Excavators worked feverishly yesterday to block off water from a sand pit entering a deep gorge that was formed last Wednesday when a roadway collapsed in Central Trinidad.
The gorge, at Todd’s Road, Caparo, is estimated to be 100 feet deep at some points and more than 200 feet wide. It was created last Wednesday following heavy rains across Trinidad as the sandy soil in the area started slipping and collapsing into a large artificial lake created to the north by sand-mining operations. Sahadeo Boondoo, councillor for the area on the Couva/Tabaquite/Talparo Regional Corporation, said heavy sand-mining in the area was believed to be one of the causes of the disaster. He is calling for a thorough investigation by the relevant authorities to determine if there were any underground caverns where the incident took place.
Boondoo said unless preventative measures were taken the problem could worsen. It occurred through a stretch of abandoned orange estates that were once cultivated by Caroni (1975) Limited. However, residents used the existing dirt roadway as a shortcut to get from Todd’s Road to Palmiste, Longdenville and Ravine Sable. The area also was used by trucks transporting sand from various quarries in the area. Several private mining operations take place in the area.

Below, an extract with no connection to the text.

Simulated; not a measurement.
{"formula": "Na3Y3PtO8", "space_group": "R-3m", "property": "refractive index and optical absorption", "method": {"name": "r²SCAN by independent particles, moved to HSE06's gap, without excitons, local fields, phonons or spin–orbit coupling", "program": "dft", "known_error": "In our tests on 54 crystals with direct gaps over 1.2 eV, it missed the refractive index measured below the gap by 3% on average, while Abbe numbers were about a quarter too high, and absorption near the edge was often only half the measured."}, "notes": ["If p, d or f levels of Pt form a band edge, spin–orbit coupling mixes them, which can brighten a weak or forbidden transition, though not one that parity forbids, and can shrink the spread between polarisations.", "If this gap lies between the filled and the empty d levels of Pt, excitations within that shell can absorb light far below it.", "The onsets share the error of HSE06's gap. We have no test on such crystals, and in our tests on nine compounds of Pd, Pt or Ir without moments, none an oxide, fluoride or chloride, HSE06 missed the measured gap by 0.3 eV on average, either way.", "Coordinates of k are in the reciprocal axes of the conventional cell.", "The remaining notes are on the crystal's structure and ground state.", "In our tests on compounds of Rh, Ir, Pd, Pt or Au with oxygen or a halogen, the gap in r²SCAN was typically 30 to 50% narrower than HSE06's, which may itself be too wide.", "With spin–orbit coupling a gap in r²SCAN is usually too narrow, so it needn't be nearer the real one than the gap without."], "caution": "Some of these results are doubtful; see the notes after them.", "values": {"refractive_index_at_long_wavelengths": 1.9, "electronic_permittivity": 3.61, "refractive_index_at_589_nm": 1.94, "refractive_index_at_589_nm_by_polarisation": {"across c": 1.99, "along c": 1.83}, "birefringence_at_long_wavelengths": 0.143, "birefringence_at_589_nm": 0.157, "abbe_number": 30, "onset_of_direct_absorption_at_1_per_μm_eV": 4.13, "onset_above_band_gap_eV": 0.57, "onset_of_direct_absorption_at_10_per_μm_eV": 5.21, "direct_absorption_at_589_nm_per_μm": 0, "efficiency_of_an_ideal_solar_cell_0.5_μm_thick_by_direct_absorption_percent": 0.0}, "structure": {"cell": {"a": 6.661, "c": 16.358}, "sites": [["Na", "9d", 0.5, 0, 0.5], ["Y", "9e", 0.5, 0, 0], ["Pt", "3a", 0, 0, 0], ["O", "6c", 0, 0, 0.2633], ["O", "18h", 0.1526, 0.8474, 0.0678]], "relaxed_in": "r²SCAN", "starting_structure": "a calculated one from the Alexandria database"}, "ground_state": {"method": "r²SCAN", "program": "dft", "energy_above_hull_meV_per_atom": 71, "magnetic_order": "none"}, "notes_on_the_results": {"notes": ["Every transition is moved up by 1.31 eV, which makes the least direct gap 3.56 eV, as in HSE06. That is also its band gap.", "The transition across r²SCAN's least direct gap, at the zone-boundary point k = (0, 0.5, 1), is forbidden or nearly so: its Kane energy 2|p|²/m is under 0.01 eV. The first transition at that point whose mean Kane energy is 1 eV or more lies 2.44 eV higher.", "Direct absorption that is under 1 per μm, but can still matter in a thick piece, begins at the least direct gap of 3.56 eV.", "Some polarisation reaches 1 per μm at 4.12 eV, but from 4.70 to 5.00 eV none does, and only at 5.01 eV do they all. By axis, it is first reached at 4.12 eV across c and 5.00 eV along c. In between, the strongest absorption falls back to 0.32 per μm, at 4.88 eV.", "Up to 11 eV, the mean ε₂, smoothed by 0.1 eV, has peaks of 4.7 at 6.2 eV, 4.7 at 7.4 eV and 3.5 at 9.3 eV.", "Spin–orbit coupling, which is left out, narrows the least direct gap by 0.12 eV, and may move the onsets by as much.", "A weaker band lies below the main absorption, and the onset at 1 per μm may be either's."]}, "run_times": {"this_property": ["HSE06 single point with band energies (15 atoms, 50 k-points, bands at 2 k-points): 22 s on 16 vCPUs (Intel Xeon).", "r²SCAN single point with independent-particle optics (15 atoms, 108 k-points, 129 bands, k·p interpolation between the k-points): 77 s on 4 vCPUs (Intel Xeon).", "r²SCAN single point with independent-particle optics (15 atoms, 108 k-points, 1 k-point for the optics, 42 empty bands): 19 s on 4 vCPUs (Intel Xeon).", "Together these used 12 vCPU-minutes."]}}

There was also a mine operated by the Estate Management and Business Development Company (EMBD)—one of the special purpose state companies set up by the former PNM Government. Several curious people visited the scene that is now being called the “Central Grand Canyon.” However, visiting the area is highly dangerous and is not recommended since the land could slip at any time. The area has since been blocked off.